··· Document segment ···

5. Concurrency and Parallelism

• Use subprocess to run child processes and manage stdin / stdout / stderr
• Use Thread only for blocking I/O
  • Python threads cannot run bytecode in parallel because of GIL
  • Use Lock to avoid corruption
  • Use Queue for producer-consumer pattern
• Use coroutines to run thousands of functions seemingly at the same time
  • yield expression can send values to the exterior code
  • Python 3+: can receive values, Python 3.3+: yield from, Python 3.6+: async / await
• Access multiprocessing by concurrent.futures and ProcessPoolExecutor for parallelism

6. Built-in Modules

• Use functool.wraps to copy all the important metadata about the decorated function
• Use contextlib, with and yield for reusable try / finally behavior
  • Lock, open(x), setting logging security level can be simplified with with
• Use copyreg to make pickle reliable
  • Adds missing attribute values, allows class versioning, provides stable import path
• Use datetime and pytz instead of time for translating different time zones
  • time fails for multiple local times
• Use built-in algorithms and data structures
  • Data structures: deque, OrderedDict, defaultdict, heapq, bisect
  • itertools can link iterators together, filter items, return combinations of items
• Precision: float < decimal < fractions
• Be familiar to Python Package Index (PyPI) and pip
  • Python 3.4+ supports pip default installation

7. Collaboration

• Write docstrings for every function, class and module
  • Modules: contents and any important classes or functions
  • Classes: behavior, important attributes, subclass behavior
  • Functions and methods: behavior, every argument, returned value, raised exception
• Use packages to organize modules and provide stable APIs
  • Packages provide non-conflicting namespaces
  • Control publicly visible names with __all__ attribute and leading underscore names
• Define a root exception when defining a module’s API
• Know how to break circular dependencies
  • Refactor mutual dependencies into a separate module
    • Clear division isn’t always possible
  • Reordering imports
    • Goes against PEP8
    • Very unstable when edited, everything can break down very easily
  • Provide a configure function
    • Enables dependency injection pattern
    • Can be difficult to read and write code as heavy restructuring is needed
  • Dynamic import
    • Simplest solution, as it minimizes refactoring and complexity
    • Cost of import is especially bad in tight loops and sets up surprising failures
• Use virtual environments for isolated and reproducible dependencies
  • Python 3.4+ supports pyvenv default installation

8. Production

• Consider module-scoped code to configure deployment environments
  • Module-scoped: not inside any function or class
  • Module contents can be the product of any external condition including sys and os
  • Consider configuration files used with configparser
• Use repr for debugging
  • repr is an unambiguous representation, so x == eval(repr(x))

···

Use the Python notes to answer these:
1. What should Thread be used for only?
2. Which two things are recommended in place of time for translating different time zones?
3. Which way of breaking circular dependencies is called the simplest solution?

··· The data ···

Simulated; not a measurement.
{"formula": "ErAuSn", "space_group": "F-43m", "property": "piezoelectric response", "method": {"name": "r²SCAN, from the Berry phases and stresses of strained cells, the Born charges and the vibrations at Γ, at 0 K", "program": "our DFT code", "known_error": "In our tests of r²SCAN on three crystals like wurtzite, d₃₃ was 2 to 20% from the measured one, and a soft crystal's coefficients, or those whose electrons' and atoms' parts largely cancel, can be much further off; none of those tests used our PAW files with 4f in the core."}, "notes": ["The coefficients are the independent ones of one domain, in Voigt's notation, with x along a and y in the plane of a and b. e is for a held strain, and d for a free crystal. Both change sign in the inverted crystal.", "The remaining notes are on the crystal's structure and ground state.", "Er is calculated as trivalent, with its 4f electrons held in the core, so their moment and levels are left out. Its PAW file is pslibrary's, regenerated with an added f projector that was set by agreement with VASP.", "In an intermetallic compound, boride, carbide or silicide of a transition metal, the gap in r²SCAN can be too wide as well as too narrow.", "With spin–orbit coupling a gap in r²SCAN is usually too narrow, so it needn't be nearer the real one than the gap without.", "The ground state's values with spin–orbit coupling are our DFT code's without it, plus the changes that VASP finds in r²SCAN, since our DFT code can't add it with our PAW files that hold 4f electrons in the core."], "caution": "Some of these results are doubtful; see the notes after them.", "structure": {"cell": {"a": 6.639}, "sites": [["Er", "4a", 0, 0, 0], ["Au", "4c", 0.25, 0.25, 0.25], ["Sn", "4b", 0.5, 0.5, 0.5]], "relaxed_in": "r²SCAN", "starting_structure": "a measured one from the Crystallography Open Database"}, "values": {"largest_longitudinal_e_C_per_m2": 0.45, "largest_longitudinal_d_pC_per_N": 4.1, "largest_shear_d_pC_per_N": 7.1, "size_of_hydrostatic_d_pC_per_N": 0.0, "largest_longitudinal_g_mV_m_per_N": 22.3, "largest_thickness_coupling_k2_percent": 0.7, "largest_shear_thickness_coupling_k2_percent": 1.5, "largest_clamped_film_e31f_C_per_m2": 0.4, "largest_harvesting_figure_GPa": 0.88, "e_C_per_m2": {"e14": 0.39}, "d_pC_per_N": {"d14": 7.1}, "elastic_constants_GPa": {"C11": 150, "C12": 66.2, "C44": 54.8}}, "ground_state": {"method": "r²SCAN", "program": "our DFT code", "energy_above_hull_meV_per_atom": 0, "magnetic_order_without_4f_moments": "none"}, "notes_on_the_results": {"notes": ["Those differ slightly, which adds to the error of any difference between the runs, and can by itself fail a check.", "The longitudinal e is largest in size along [111], at +0.45 C/m². Of that, +0.12 comes from the electrons with the atoms held, and +0.33 from the atoms' shifts, which follow the vibration at 131 cm⁻¹ (51% Er and 48% Au, by kinetic energy).", "A plate's most nearly longitudinal thickness vibration has a coupling k² of up to 0.7%, with the plate's normal along [111]. Along it, the static permittivity with the cell held is 20.3, and the stiffness against stretching is 167 GPa. A shear thickness vibration's k² is up to 1.5%, with the normal along [110]. Its motion is along (x, y, z) = (0.00, 0.00, 1.00), with an e of 0.39 C/m² in size and a stiffness at zero field of 54.8 GPa. The static permittivity along that normal is 20.3.", "In a film that its substrate holds in the plane, the transverse coefficient e₃₁,f, which is the charge on its faces for a stretch in the plane, is up to 0.40 C/m² in size, with the film's normal along (x, y, z) = (0.47, 0.47, 0.74). With that normal, e₃₁,f is −0.40 C/m² for a stretch along (x, y, z) = (0.71, −0.71, 0.00), against −0.23 for one across that. Of the −0.40, −0.11 comes from the electrons with the atoms held, and −0.29 from the atoms' shifts, which follow the vibration at 131 cm⁻¹ (51% Er and 48% Au, by kinetic energy). The harvesting figure e₃₁,f²/ε is up to 0.88 GPa, with the normal along (x, y, z) = (0.48, 0.48, 0.74), where the film's relative permittivity is 20.5.", "In size, the largest longitudinal d is 4.1 pC/N, along [111]. The largest voltage coefficient g of a plate with electrodes on its faces, which is d over the free crystal's permittivity, both along its normal, is 22.3 mV m/N, along [111]. The largest shear coefficient of any cut is 7.1 pC/N in size, with the field along [001], and the shear in the plane normal to the field. The crystal isn't polar, so an equal pressure on all sides gives no polarisation.", "A run warned that its k-mesh is coarse for the Berry phase, since the states at two neighbouring points overlap by only 0.69. So e and the figures that follow from it may be off, by an amount that we haven't tested.", "Spin–orbit coupling closes the gap in r²SCAN, so these values, which leave it out, may be far off."]}, "run_times": {"this_property": ["Our DFT code, r²SCAN DFPT Γ-point phonons, permittivity and Born charges with their ground state (3 atoms, 7×7×7 k-mesh, 10×10×10 non-uniform k-mesh for the field's response in a reduced basis): 67 s on 4 vCPUs (AMD EPYC).", "Our DFT code, r²SCAN single point with Berry-phase polarisation (3 atoms, 7×7×7 k-mesh): 6 s on 4 vCPUs (AMD EPYC).", "Our DFT code, r²SCAN single point with Berry-phase polarisation, 2 runs (3 atoms, 7×7×7 k-mesh): 15 to 16 s each on 4 vCPUs (AMD EPYC).", "Together these used 6.9 vCPU-minutes."]}}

···

_Expected output:_
1. Blocking I/O
2. datetime and pytz
3. Dynamic import